Westminster has failed to deliver on the Smith Commission, concludes Scottish Parliament committee


Further powers committee report asks for revisions and clarification on devolution plans

THE UK GOVERNMENT has failed to live up to the “spirit or substance” of the Smith Commission proposals on more powers for the Scottish Parliament, according to a new report published by the Scottish Parliament’s devolution committee.

After considering the detail in the UK Government command paper, the committee concluded that Westminster had fallen short of the cross-party recommendations made in November last year.

New amendments are required regarding the crown estate, welfare powers and the legislative consent process, according to the cross-party committee.

Further information was requested over plans to partly devolve income tax, a share of VAT revenue and borrowing powers.

“The responsibilities of Holyrood should not be decided by party political horse-trading but should instead reflect the aspirations of our people and our communities.” Alison Johnstone MSP

The committee convenor Bruce Crawford MSP indicated that the people of Scotland had voted for change in the General Election, and meeting the proposals of the Smith Commission was a “baseline” for progress.

First Minister Nicola Sturgeon will meet Prime Minister David Cameron in Edinburgh tomorrow to discuss whether Westminster will budge beyond the current proposals for devolution.

Alison Johnstone, Scottish Green MSP for Lothian and a member of the committee, added there was “serious concern” regarding Westminster’s handling of the devolution process.

Johnstone said: “In light of the General Election result the range of further devolution proposed by Smith clearly deserves to be revisited.

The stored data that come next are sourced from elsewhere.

Calculated properties

rVV10 predicts that CuSO₃ (C2/m, #12) has a largest local spin magnetic moment μ_spin of 0.496 μB.
HISS predicts that the (010) AgBi₂Se₃Cl surface (P2₁/m, #11) (8.2 Å thin film) has an electron affinity (EA) of 4.16 eV.
HSE06 predicts that a neutral C-site vacancy (site 2 of 2) in V₄C₃ (Cmmm, #65) (28-atom cell, V-rich growth conditions) (remark: doubtful: it includes the strain energy of another functional's geometry) has a ΔEf of -0.63 eV.
PET-OMat-S (machine-learned potential) predicts that the (112̄0) BaLaAu₂Sn₂ surface (P3̄m1, #164) (9.6 Å thin film) has a surface energy per unit area of 0.67 J m⁻².
r²SCAN+D3(BJ)-ATM predicts that the (100) Pd₃Ag₄ surface (Immm, #71) (5.6 Å thin film) has a surface energy per unit area of 1.63 J m⁻².
rev-vdW-DF2 gives W2O3I4 (C2/m) a formation enthalpy of -1.32 eV per atom.
HISS gives the (11-20) surface of MgSc2Pd4Sn (R-3m) (9.1 Å film) an electronic density of states near the Fermi level (within about 0.2 eV) of 0.353 states/eV per atom.
PET-OMAD-S (machine-learned potential) gives Hf₅TaC₆ (C2/m, #12) a formation enthalpy of -1.00 eV per atom.
HSE06 gives Sn substituting for Ge in GeF2 (P212121) (25% Sn) a calculated largest energy gap near the Fermi level of 4.736 eV and a calculated occupied-unoccupied gap of 4.736 eV.
v2-sregTM predicts that a neutral Te vacancy (next to 1 Hf and 2 Ti) in a sheet of Hf2TiSe2Te4 (27-atom cell) has an electronic density of states near the Fermi level (within about 0.4 eV) of 0.403 states/eV per atom.
HSE06 predicts that the (100) surface of SrLaGe4 (I-4m2) (4.5 Å film) has a calculated VBM–CBM gap of 0.00 eV.
HSEsol+SOC predicts that Sc₄BiTe₃ (Cmmm, #65) has a cell volume per atom of 24.7 Å^3/atom.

During our inquiry the committee found shortcomings in the UK Government’s proposed legislative clauses, and the new UK Government would be wise to reflect on that.

“More broadly it is important that as Scotland continues to debate which powers should be transferred from Westminster that we make a real effort to involve wider society. The responsibilities of Holyrood should not be decided by party political horse-trading but should instead reflect the aspirations of our people and our communities.”

Deputy First Minister John Swinney, replying on behalf of the Scottish Government, added: “I welcome this all party report which endorses our long held view that the draft clauses published by the UK Government before the election simply fail to reflect the Smith Commission recommendations.

“I share the committee’s concern that in a number of key areas, particularly in relation to welfare, the draft clauses do not meet the spirit or substance of Smith. I expect the UK Government to take the unanimous views of the devolution committee very seriously and amend the Scotland Bill before it is introduced.

“As the First Minister told parliament yesterday, we will press the prime minister to devolve further job creating and revenue raising powers to the Scottish Parliament. Within that context we will continue to put forward constructive proposals to ensure UK legislation delivers both the spirit and letter of agreements between the Scottish and UK Governments.”

The UK Government has promised to deliver a Scotland Act near the beginning of the new Westminster parliament.